THOMAS TRANSTRÖMER’S POETIC SYNTAX AND ITS RUSSIAN TRANSLATION

The article discusses the syntactic structure of Tomas Tranströmer’s poems that reflects the uniqueness of his poetic worldview and the depth of philosophical meaning. Chains of homogenous parts of the sentence, mostly with conjunctionless coordination, are used to reflect the infinite diversity of the outer world as seen through the poetic vision. In these conjunctionless coordinated chains of nominal parts of the sentence — attributes and objects — commas are used for rythmical and expressive purposes, stressing the semantic significance of every component, and facilitate preserving the alliterative sounding of the poem. By contrast, when objects of the outer world are depicted with a negative value as a chaotic mass, commas between the lexemes that refer to them, are absent. Tranströmer’s poetic syntax is also characterized by a special “density” of relative clauses introduced with the conjunction som, that often expand on the main part in the form of a nominal sentence.

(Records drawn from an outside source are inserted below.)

formula  symmetry  case  method  result  observed
Zr2Zn  I4/mmm  -  r²SCAN  net magnetic moment μ 0.00 Bohr magnetons per atom  -
6H-SiC  P63mc  Sc on Si's site  r2SCAN, against HSE06's band edges  donor level below the CBM 2.72 eV  -
TiNb3Sn2C2  P3m1  (0001) surface  RPBE  DFT (RPBE) adsorption energy for O* -2.823 eV  -
MgTa2O6  Pbcn  -  HSE  calculated direct gap Eg^dir 5.86 eV  MgTa2O6 (P42/mnm): band gap = 4.28 eV (absorption edge in optical transmission)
First-principles data

| Crystal | Symmetry | Theory | Result |
|---|---|---|---|
| Cu2La | P6/mmm, hexagonal | rSCAN | electronic DOS in a window of about ±0.2 eV centered on the Fermi energy 0.601 states/eV per atom; ⟨v_F⟩ 5.580 10⁵ m/s |
| SrZnVO4 | I4mm | DFT (PBEsol) | electronic DOS in a window of about ±0.2 eV centered on the Fermi energy 0.496 states/eV per atom; spin polarization near the Fermi level 72.76 %; maximum local spin moment 0.606 μB |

Computed values

[r²SCAN] low-density a-InGaZnO4 model with ρ = 4.75 g·cm⁻³, O atom (neighbours Ga at 1.81 Å (which has 3 O), Ga at 1.89 Å (4 O), In at 2.20 Å (5 O); 3.29 Å from the defect) at an O vacancy (charge +1; the missing O was bonded to 2 In and 1 Ga; nearest metals In at 1.8 Å, Ga at 2.0 Å, Zn at 3.0 Å, In at 3.1 Å and Ga at 3.4 Å) (remark: not checked against measurements; a learned potential made the glass; this form is never the stable one in HSE06): ¹⁷O isotropic hyperfine coupling constant = -24.8 MHz, principal ¹⁷O HFCC (smallest in magnitude) = -12.1 MHz, ¹⁷O HFC tensor principal value of intermediate magnitude = -12.4 MHz, principal ¹⁷O hyperfine coupling constant of largest magnitude = -49.9 MHz
[r²SCAN + Boltzmann transport with a constant relaxation time] LuRhIn (Pnma), r2SCAN structure, axes b < a < c (remark: this method missed its lab check on Hall coefficients for a constant mean free path; so anisotropic that a polycrystal's value can lie far from the mean): normal Hall coefficient at 295 K (low field along a, negative for n-type conduction) = 3.81 ×10⁻¹⁰ m³/C, weak-field ordinary Hall coefficient at 295 K with the magnetic field along the b axis = 4.99 ×10⁻¹⁰ m³/C, low-field ordinary Hall coeff. (295 K, B ∥ c, n-type negative) = 3.53 ×10⁻¹⁰ m³/C, orientation-averaged normal Hall coefficient at 295 K (low field, negative for n-type conduction) = 4.11 ×10⁻¹⁰ m³/C
[DD-PBE0 on r²SCAN geometries] an extra Mo atom in hydrogenated amorphous silicon carbide (SiC:H) with 42% H, charge 0, mean over cells' lowest sites (remark: not checked against measurements; the glass is a bond-switching model): incorporation energy relative to an isolated Mo atom = -2.73 eV
[r²SCAN+rVV10] Cu(100) with one in four surface atoms substituted by Ru (remark: the slab's magnetism may be an artefact; the added element's arrangement is assumed): vacuum work function = 4.81 eV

According to r²SCAN+SOC, a neutral vacant La site (site 2 of 2) in monoclinic La6P5S (#12) (36-atom supercell, referenced to the pure elements) (remark: doubtful: it includes the strain energy of another functional's geometry) has an E_f of 5.6 eV.
According to LDA, a neutral Ga-on-In antisite in InGaAl2N4 (C2/m) (32-atom cell, from the pure elements) (remark: doubtful: it includes the strain energy of another functional's geometry) has an E_f of -0.9 eV.
At the rVV10 level, a neutral vacant Br site (3-fold site) in monoclinic Sc2Br2Cl (#12) (30-atom supercell, referenced to the pure elements) shows an E_f of 3.9 eV.
At the r²SCAN+SOC level, a neutral vacant Zn site in tetragonal MgLaZnIn2 (#119) (25-atom supercell, referenced to the pure elements) (remark: doubtful: it includes the strain energy of another functional's geometry) shows an E_f of 1.5 eV.
According to rVV10, a neutral Sn-on-Pt antisite (next to 3 S and 3 Se) in monoclinic SnPt3S3Se5 (#6) (24-atom supercell, referenced to the pure elements) has an E_f of 0.1 eV.
According to PET-OMat-S+D3(BJ) (machine-learned potential), a neutral vacant Hf site in trigonal HfZr2SnSe8 (#164) (48-atom supercell, referenced to the pure elements) (remark: doubtful: the cell, or its vacuum, may be too small for this result) has an E_f of 6.5 eV.
According to HSE, a neutral vacant In site in orthorhombic Zr3InN (#63) (30-atom supercell, referenced to the pure elements) (remark: doubtful: it includes the strain energy of another functional's geometry) has an E_f of 3.1 eV.
According to TM, a neutral At-on-Zn antisite in ZnAt2 (I-42d) (30-atom cell, Zn-rich) (remark: doubtful: it includes the strain energy of another functional's geometry) has an E_f of 3.1 eV.
At the LDA level, a neutral Ni-on-Al antisite (site 4 of 4) in Rh2Ni5Al7 (P2/m) (28-atom cell, from the pure elements) (remark: doubtful: it includes the strain energy of another functional's geometry) shows an E_f of 1.7 eV.
According to TM, a neutral vacant Sr site (site 3 of 3) in triclinic Sr3Ga3N5 (#2) (44-atom supercell, referenced to the pure elements) (remark: doubtful: it includes the strain energy of another functional's geometry) has an E_f of 5.0 eV.
According to GGA-PBEsol, a neutral vacant Mn site in orthorhombic MnWO4 (#63) (36-atom supercell, referenced to the pure elements) (remark: not the ground state) has an E_f of 1.2 eV.
At the r²SCAN level, a neutral vacant Pd site (site 1 of 4) in tetragonal Pd9Cu2Zn (#123) (48-atom supercell, referenced to the pure elements) shows an E_f of 1.1 eV.
At the optPBE-vdW level, a neutral O interstitial in Y2Ni2O7 (Fd-3m) (44-atom cell, from the pure elements) (remark: doubtful: it includes the strain energy of another functional's geometry) shows an E_f of 2.2 eV.
At the GGA-PBEsol level, a neutral vacant Pt site (4-fold site) in tetragonal La2Pt3AgGe4 (#115) (30-atom supercell, referenced to the pure elements) shows an E_f of 1.9 eV.
At the GGA-PBEsol level, a neutral Zr vacancy in ScZr3N (Pm-3m) (35-atom cell, from the pure elements) shows an E_f of 3.4 eV.
At the optB88-vdW level, a neutral vacant Te site (site 4 of 4) in trigonal Hf2NbSe2Te4 (#156) (36-atom supercell, referenced to the pure elements) (remark: doubtful: it includes the strain energy of another functional's geometry) shows an E_f of 3.0 eV.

According to golden rule on k·p from HSE with spin-orbit coupling, exact exchange interpolated by composition, Ga3InSb4 under −1.2% strain has a radiative coefficient B of 0.962 10⁻¹⁰ cm³/s. At the r²SCAN level, Be3HCO3(OH) (Pm) shows a volume of 7.7 Å³ per atom. At the r²SCAN+rVV10 level, SrZrN2(10-14) (R-3m) shows a surface energy of 0.98 J/m². According to HSE06+D3, TlAlSe2 (C2/m) has an energy of formation of -0.81 eV per atom. At the r²SCAN level, ThSn(PO4)2 (P2_1) (spin polarisation off) shows an energy of formation of -2.74 eV per atom. At the r²SCAN level, Nd4PO4I (Cmcm) shows a density of 6.12 g/cm³ and an energy above competing phases of 94 meV/atom. According to our DFT code (r²SCAN), BAs, doped with 10^19.34 cm⁻³ Be, grown at 875 °C with anion share 0 (remark: an upper limit) has a log10 of the compensating charge per cm³ of 12. According to GGA-PBE, a Σ5(310) boundary in silver decorated with copper and yttrium has a work of separation of 1.81 J/m², a segregation energy of -0.719 eV per solute, a segregation energy of the least bound solute of -0.244 eV and a boundary expansion of 1.66 Å. At the r²SCAN+rVV10 level, CaZn2As2 (P-3m1) shows a density of 5.19 g/cm³, an energy above competing phases of -96 meV/atom and a cohesive energy of 3.14 eV/atom. Experimentally, CaZn2As2 (P-3m1) has a density of 5.06 g/cm³ (CaAl2Si2 type, X-ray density, X-ray diffraction). At the r²SCAN level, ThCoGe2Si (I4mm) shows an energy of formation of -0.53 eV per atom. At the band alignment in G0W0 (on r²SCAN's bands) level, Mo2O5Cl2(001) (P-1) shows an ionisation energy by G0W0 of 9.38 eV and an electron affinity by G0W0 of 6.19 eV. At the r²SCAN level, ZrCo2SiC (Cmcm) shows a density of 6.88 g/cm³, a cohesive energy of 6.03 eV/atom and a states at Fermi level of 0.287 per eV per atom. At the r²SCAN+rVV10 level, YbPt2Pb (Pmma) (remark: the magnetic order is undecided) shows a largest atomic moment of 0.34 μB, a magnetisation of 0.00 T, a size of the spin polarisation at Fermi level of 0.0 % and a lead of parallel spins over the best other order of -1 meV per magnetic atom. According to GGA-PBE, ThNi(101) (Pnma) (spin polarisation off) has a work function of 2.66 eV. At the r²SCAN level, Pa2NiIn4Te2 (I4/mmm) shows a volume of 25.3 Å³ per atom. At the r²SCAN level, interstitial H in RaPd3 (R-3m) shows a binding energy of one added H atom of 0.60 eV, a volume that one added H atom takes up of 5.2 Å³ and a change of the cell's net moment with one H atom added of -0.69 μB. According to our DFT code (PBE), the MgZn3Se2Te2/Ga2In2PAs3 heterostructure with a cation-first interface and +0% strain in Ga2In2PAs3 (remark: positive if it keeps its carrier in the second material) has a valence band offset of 0.737 eV and a conduction band offset of 0.202 eV. According to r²SCAN, CdZrF6 (R-3) has a hole self-trapping energy of 1.83 eV and a depth of the self-trapped hole's level of 4.56 eV. At the r²SCAN level, PtZn(210) (Pm-3m) shows a surface energy of 1.53 J/m². According to VASP (PBE), 1.1 µm of Al3InP4, doped to 1e15 cm⁻³ (remark: an upper limit) has a log10 of the tunnelling current at breakdown of -20 A/cm². According to our DFT code (PBEsol), SiO2: α-quartz with 1 O and 3 H added, and 1 Si removed, structure aca30b has an energy from the start of -11.58 eV. According to r²SCAN+rVV10, RaWOS3 (P1) has an energy of formation of -1.59 eV per atom. According to r²SCAN, Zn(BF4)F (C2/c) has a density of 3.25 g/cm³, an energy above competing phases of -29 meV/atom and a cohesive energy of 4.57 eV/atom. According to r²SCAN, ScNbO4 (I-4) (remark: without LO-TO splitting) has a top optical phonon of 842 cm⁻¹.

They often have a complicated syntactic structure with “cyclic” repetition of the prop-word. Another typical feature of versification in Tranströmer’s works is the use of elaborate syntactic compounds which include various constructions — extended predicative attributes, adverbial constructions with the preposition med, as well as complex objects with an infinitive. A special function in Tranströmer’s syntactic structure is assigned to colons and hyphens. The use of colons makes it possible to express what is only accessible to the poet’s inner vision — what is hidden in the past or the future, seen in a dream, and revealing itself in the distant space. The use of hyphens inside sentences and between them expands the limits of the outer world making its image multidimensional. Translating Tranströmer involves the use of syntactic transformations caused by the typological differences between Swedish and Russian. Lexical substitutions can also be found, including the use of Russian words of a higher register, for example, the translation of the relative pronoun som ‘which’ with the conjunction что meaning ‘which’ but in a higher register and typical of an epic narrative, allows for the preservation of the rythmic structure of the original.